The White Lilac Nostalgia uses four recipes from The Cake Bible: White Velvet Butter Cake, Raspberry Mousseline, Crème Ivoire Deluxe, and Crystallized Lilacs. The white cake was pretty standard. The mousseline was quite an undertaking, though. It was similar to the coconut buttercream I use for the Chocolate Blackout Cake, but it uses egg whites instead of yolks. The frosting curdled and separated upon mixing. I thought that the butter must be too warm, so I stuck the mixing bowl in the fridge. Chilling didn't help the problem. I finally decided that the frosting wasn't too warm but was in fact too cold. I have a reputation for not turning on the heater at my house, and my kitchen was probably 60º. I soaked a dish towel in hot water and wrapped it around the mixing bowl. After a few minutes, the frosting had warmed up and whipped up smoothly. I pureed some raspberries, strained the seeds, and added it to the frosting. I didn't think the raspberry flavor was strong enough, so I added more puree. The Crème Ivoire Deluxe recipe called for 1½ pounds of white chocolate, cocoa butter, clarified butter, and safflower oil. I didn't find cocoa butter at United, so I added butter. This frosting was easy to whip up, but spreading it smoothly was difficult. The last step was adding crystallized flowers. Lilacs are as hard to get around here as cocoa butter is, so I used some pansies from one of those edible flower packages. I had this brilliant idea to put the flowers in the oven on low heat to dry them, being short on time. That didn't work out so well. They got pretty crispy.

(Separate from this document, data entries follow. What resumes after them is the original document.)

Al-terminated Al3Ti(110) surface with adsorbed Al(N(CH3)2)I by rev-vdW-DF2 (remark: this method missed its lab check) => E_f [Al(s)/CH4(g)/NH3(g)/HI(g)/H2(g) references] -1.42 eV
reaction Ru(PhEt)(chd)* + O* → Ru(cyclo[CH2CHCHCHCHCH])(PhEt)* + OH* on Ru(0001) precovered with 5.0 O per nm², 1.59 nm² cell, PhEt: ethylbenzene, chd: 1,3-cyclohexadiene by optB88-vdW//rev-vdW-DF2 (remark: the same calculation in rev-vdW-DF2 missed its lab check on clean surfaces' barriers; the clean surface's cell may differ in width) => change in transition-state energy from the clean surface, with both energies relative to the gas 0.66 eV
first intermediate in the aqueous cleavage of the Si-N bond of Si(NH2)(OH)2-NH2 (a cluster model of silicon nitride) by HF with H3O⁺, 3 further explicit waters, etchant at 1 mol/L, its parts already together, associative path; at this point: adduct by ωB97M-V/SMD//B3LYP-D4 => Wiberg bond index of the Si–N bond to the leaving group 0.46, IAO-derived charge of the silicon center 1.87 e, leaving N atom charge (IAO) -0.77 e
silicon (100)-(2×1) surface in which every dimer carries one OH group and one hydrogen atom (OH always on the same side of the row), reaction O-[C3H9Si]* + Ru(EtCp)2 → O-Ru(EtCp)* + [C3H9Si]EtCp (Ru(EtCp)2 = bis(ethylcyclopentadienyl)ruthenium) at a full inhibitor layer of (dimethylamino)trimethylsilane (bound by SiMe3(NMe2) + H* → SiC3H9* + C2H7N; 3.4 per nm²), 1.18 nm² slab cell, gas phase at 10 Pa by transition-state theory on ωB97M-V//r2SCAN+rVV10 (remark: not checked against measurements; crowded by its periodic images; from a constrained structure, not a true saddle; the final products' energy is unknown; with estimated vibrations) => log10 of the site-normalized net reaction rate in s⁻¹ at 150 °C, with competing channels neglected -75.7, log10 of the site-normalized net reaction rate in s⁻¹ at 250 °C, with competing channels neglected -61.9, log10 of the site-normalized net reaction rate in s⁻¹ at 350 °C, with competing channels neglected -52.5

DFT results

[r2SCAN] Sc2GeS (I41/amd): crystallographic density D_x = 4.15 g/cm³, energy relative to competing phases = 0 meV atom⁻¹, D(E_F) = 0.15 per eV per atom
[r2SCAN] Pt2SnSb (P-6m2): calculated band gap E_g = 0.00 eV
[r2SCAN+D4] silver bismuth sulfide (AgBiS2) (R-3m): average volume per atom = 21.9 Å³/atom; vs experiment: AgBiS2 (P-3m1): volume = 22.79 Å³/atom (diffraction)
[r2SCAN with spin-orbit coupling] LuBi2S4Cl (C2/m): spin splitting at the top of the valence band with the r2SCAN meta-GGA = 0.000 meV, α_R (VBM, r2SCAN) = 0.00 eV Å, conduction-band-edge spin splitting calculated with r²SCAN = 0.000 meV, r²SCAN conduction-band-edge Rashba constant = 0.00 eV Å, valence-band-edge valley splitting calculated with r²SCAN = 0.000 meV
[HSE06, on the structure from r2SCAN] MgIn2F4 (I4/mmm): ion-clamped dielectric constant from the HSE06 hybrid functional = 3.85
[optB86b-vdW] Ta2PdS6 (C2/m): crystallographic density D_x = 6.30 g/cm³, energy relative to competing phases = -23 meV atom⁻¹, D(E_F) = 0.14 per eV per atom
[r2SCAN] NaLi2Cl3 (Cmc21): max. k_t² = 32.5 %, largest e_33 over all crystal orientations = 0.68 C/m2
[r2SCAN+rVV10] AgPbBr3 (R3c): hydrostatic charge constant (d_h) = 17.1 pC/N, algebraically smallest principal piezoelectric strain constant under a polar-axis field = -21.7 pC/N, maximum shear piezoelectric coefficient = 49.8 pC/N, maximum thickness-shear electromechanical coupling coefficient k² = 4.5 %
[r2SCAN+rVV10] cesium dibromochloride (CsBr2Cl) (Pmn21): ΔH_f = -1.21 eV atom⁻¹
[r2SCAN] WO2Br (Imm2): magnetic moment per atom = 0.00 μ_B/atom
[r2SCANh] VOBrCl (C2): electronic band gap (r2SCANh hybrid meta-GGA) = 2.62 eV, r²SCANh direct–fundamental gap difference = 0.00 eV
[r2SCAN] KBaSb (F-43m): ΔH_f = -0.98 eV atom⁻¹
[PBEsol with the coupling to phonons] AuSnAs (P213): linear specific heat coefficient = 2.77 mJ/(mol K²)
[r2SCAN+D4] La2GeI2 (P-3m1): crystallographic density D_x = 5.24 g/cm³
[DD-RSH-CAM with spin-orbit coupling] TlIn3Br4 (Pmm2): calculated excess of the smallest direct bandgap over the fundamental bandgap at the DD-RSH-CAM level = 0.29 eV
[PBEsol] LiThSb (P4/nmm): resistivity of a square wire of width 8 nm at 300 K = 74.6 μΩ-cm
[r2SCAN] CaMg4Pd (Cmcm): ΔH_f = -0.30 eV atom⁻¹
[r2SCAN] indium(I) tetrafluoroborate (InBF4) (P213): ΔH_f = -2.71 eV atom⁻¹
[r2SCAN] KGe2N3 (Cmc21): average electron effective mass = 0.27 m_0
[r2SCAN+rVV10] Na3SbTe4 (I-43m): ΔH_f = -0.63 eV atom⁻¹
[PBEsol against the same structure] strontium metaborate (SrB2O4) (Pbcn), compare: structure: E − E_ref (PBEsol, ref: lower-energy structure in the trial report) = 43 meV atom⁻¹
[r2SCAN+D4] mercurous molybdate (Hg2MoO4) (I222): crystallographic density D_x = 7.36 g/cm³, energy relative to competing phases = 70 meV atom⁻¹
[PBEsol] PtAlGe (F-43m), wavelength: 633, thickness: 10: chroma √(a*² + b*²) = 1, fraction of incident solar radiation absorbed by a flat surface = 39 %, luminous transmittance T_lum at a film thickness of 10 nm = 36 %, width of the spectral range with hyperbolic behavior = 0.00 eV
[r2SCAN+U] monoclinic yttrium nickelate: magnetic moment per atom = 0.20 μ_B/atom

First-principles data

When SrCa3Zn (Cm, no. 8) is calculated with r²SCAN, the lattice constant a is 13.59 Å, the lattice constant b is 4.213 Å, the lattice constant c is 14.61 Å, the density is 2.356 g/cm³, the mean distance to the nearest neighbour is 3.222 Å and the β of the conventional cell is 113.0 °.
We ran SCAN+rVV10 on a Pt substitutional on Pd (Pt_Pd) in SrMgPdSi2 (I-4m2, no. 119) (1 in 5) and found that its density of states within about 0.4 eV of the Fermi level is 0.328 states/eV per atom.
When a Ga substitutional on Al (Ga_Al) (site 4 of 4) in Mo3Al8 (C2/m, no. 12) (1 in 24) is calculated with HSE06 (remark: doubtful: the average over energy may be far from the value at the Fermi level itself, and can even change the other way), the density of states within about 0.4 eV of the Fermi level is 0.075 states/eV per atom.
When a (100)-oriented VHfTaO6 surface (P4_2nm, no. 102) (4.7 Å film) is calculated with HSE06, the net moment is 0.22 μB per atom.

| Crystal | Symmetry | System | Theory | Cell volume per atom [Å³/atom] |
|---|---|---|---|---|
| AgCdBi | C2/m | - | r2SCAN | 25.4 |
| rhombohedral GaIn4As4Sb | R3m | - | r2SCAN | 28.7 |
| tetragonal silver zinc iodide (Ag2ZnI4) | P-42m | - | TM | 34.6 |
| zinc-blende SiGe | F-43m | uniaxial strain ε = +2.25% along [110] | PBEsol | 21.5 |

Computed values

cesium chloride (P63/mmc, No. 194) by GW (G0W0@PBE) → calculated bandgap energy 7.19 eV [lab value: CsCl (Pm-3m): band gap = 8.2 eV]
SnTe2 (Fd-3m) by SCAN → ΔEf -0.05 eV atom⁻¹
intermetallic VCo2Sn (Fm-3m, No. 225) by GGA-PBE → lattice parameter a 6.021 angstrom, crystallographic density Dx 8.751 g cm⁻³, average nearest-neighbor distance 2.607 angstrom [lab value: a = 5.98 Å]
Ga3InSe3S (P3m1, No. 156), (0001) biaxial strain, ε = -2% by PBE+D3(BJ) → calculated minimum direct band gap 1.150 eV
Li4SnH4 (lithium tin hydride) (I4/m, No. 87), lattice fixed to that of Li4VH4 by GGA-PBEsol (remark: doubtful) → average nearest-neighbor distance 1.886 angstrom
Co2HfSi2 (cobalt hafnium silicide) (I4/mmm, No. 139) by GGA-PBEsol → lattice parameter a 3.689 angstrom, cell parameter along the c axis 9.522 angstrom, crystallographic density Dx 9.035 g cm⁻³, average nearest-neighbor distance 2.342 angstrom, shortest Hf–neighbor distance in the first coordination shell 2.853 angstrom, d_max from Hf to its first coordination shell 3.011 angstrom
germanium, ultrathin sheet by HSE06 (remark: doubtful: this k-mesh is coarse for a metal) → work function φ 5.19 eV
α-tungsten trioxide (P4/ncc, No. 130), +3.6% biaxial (001) strain at constant perpendicular cell length by WC (remark: doubtful) → electron effective mass 0.23 mₑ [lab value: unstrained WO3 (P21/c): electron mass = 0.9 m_e (298 K, approximate value)]
Ni3PtGe2Si2 (Pm, No. 6) by GGA-PBEsol → near-Fermi-level density of states (DOS, window half-width ≈ 0.2 eV) 0.336 states/eV per atom
VSnSe4 (vanadium tin selenide) (P-3m1, No. 164), uniaxially strained by +2% along [11-20] by PBE+D3(BJ) → net magnetization 0.19 μB/atom
SnSi4C5 (P3m1, No. 156), +1.6% biaxial (0001) strain at constant perpendicular cell length by GW (G0W0@PBE) → calculated bandgap energy 1.44 eV
alpha-lithium oxide by LDA → V/N 7.6 Å3/atom [lab value: volume = 8.18 Å³/atom (diffraction)]
Al2SbAs (Pmn21, No. 31) by GGA-PBE → softest optical mode frequency at q = 0 (negative if unstable) 63.47 cm^-1
Al5PSb4 (R3m, No. 160) by PET-OMat-S (machine-learned potential) (remark: without LO-TO splitting) → highest-frequency Γ mode without LO–TO splitting 410 cm^-1
InGa3Sb4 (P3m1), -3% biaxial strain in the (0001) plane by GGA-PBEsol → strain perpendicular to the (0001) plane 1.494 %
Ba2ZnN2 (I4/mmm), -2% biaxial strain in the (100) plane by r²SCAN (remark: doubtful) → directional harmonic mean hole mass ⟨1/mh*⟩⁻¹ 0.712 mₑ
InGaAlP3 (indium gallium aluminum phosphide) (P3m1, No. 156) by GFN1-xTB (tight binding) → Hill shear modulus 33.36 GPa, Hill-averaged Young's modulus 86.45 GPa, elastic stiffness constant C11 119.9 GPa, elastic stiffness constant C12 48.14 GPa, elastic stiffness constant C13 41.36 GPa, elastic stiffness constant C33 134.0 GPa
tungsten mononitride (P63/mmc, No. 194) by GGA-PBEsol → ΔEf -0.03 eV atom⁻¹ [lab value: WN (δ, WC-type, P-6m2): formation enthalpy = -24.5 kJ/mol (298 K)]
Bi2Te3, sheet by HSE06 → calculated bandgap energy 1.46 eV
HfPtPd2Ge2 (hafnium platinum palladium germanide) (P2/m, No. 10) by GGA-PBE → near-Fermi-level density of states (DOS, window half-width ≈ 0.4 eV) 0.558 states/eV per atom
Zr2GeO6 (Immm, No. 71) by GGA-PBE (remark: doubtful: it includes the strain energy of another functional's geometry) → ΔEf -2.48 eV atom⁻¹
PZT 50/50 (P4/mmm, No. 123) by HSE06 → calculated bandgap energy 2.87 eV
MnFePtAl (F-43m) by HSE06 → largest local spin magnetic moment μ_spin 3.737 μB
PbSiO4 (I-4m2) by PBE0@PBE → calculated bandgap energy 2.23 eV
First-principles data

As2Bi2Ga3In [Amm2, No. 38] by PBEsol+D3(BJ) => electronic density of states near the Fermi level (within about 0.2 eV) 0.073 states/eV per atom
RuY3Zn2 [P4/mmm, No. 123] by DFT-r2SCAN => electronic density of states near the Fermi level (within about 0.2 eV) 0.710 states/eV per atom
AuLaSn [P6_3mc, No. 186], +2% biaxial strain in the (0001) plane, other dimensions held by vdW-DF (remark: doubtful: the average over energy may be far from the value at the Fermi level itself, and can even change the other way) => electronic density of states near the Fermi level (within about 0.2 eV) 0.266 states/eV per atom
Ru2Sc3Si [P4/mmm, No. 123], on the lattice of Sc3Ru2Ga by optB88-vdW => electronic density of states near the Fermi level (within about 0.2 eV) 0.431 states/eV per atom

I have these unfortunately high expectations, and when I spend this long on a cake recipe, it'd better wow me in both the presentation and taste categories. I thought this one scored pretty high on presentation points. I wasn't very happy with the taste, though. The raspberry frosting had a bizarre consistency and wimpy flavor, and the white chocolate was thick and didn't melt in the mouth as quickly as it might have. I could go on with further analysis, but the funny thing was that the cake was markedly better the second day. The cake absorbed moisture from the mousseline, and that improved the frosting's texture significantly.
I found a blog devoted to working through The Cake Bible recipe by recipe. They have a write-up of their White Lilac Nostalgia here. My frosting looks neon pink compared to their pastel pink frosting, and I didn't even add the food coloring Beranbaum's recipe called for. May I say, too, that when I'm out of school, I would love to blog my way through a cookbook. That is, if I don't have my own cooking show by then, right, Katie?
It seemed like this cake recipe took some extra pains that really weren't necessary. I always look to The Good Book, or The America's Test Kitchen Family Cookbook, first for recipes. ATK is good about explaining why they use certain ingredients or follow a certain process. I've almost always had good results with their recipes. Compared to other cookbooks, you could say it's fussy, but I'd say precise and meticulous. One thing I sorely miss in The Cake Bible is the step-by-step, "look for this" type of instructions. I'm a beginner who needs thorough explanation.
On a better note, today for lunch we had Reubens, and I thought they were fantastic. I should have taken a picture, but I was in a hurry to stuff my face.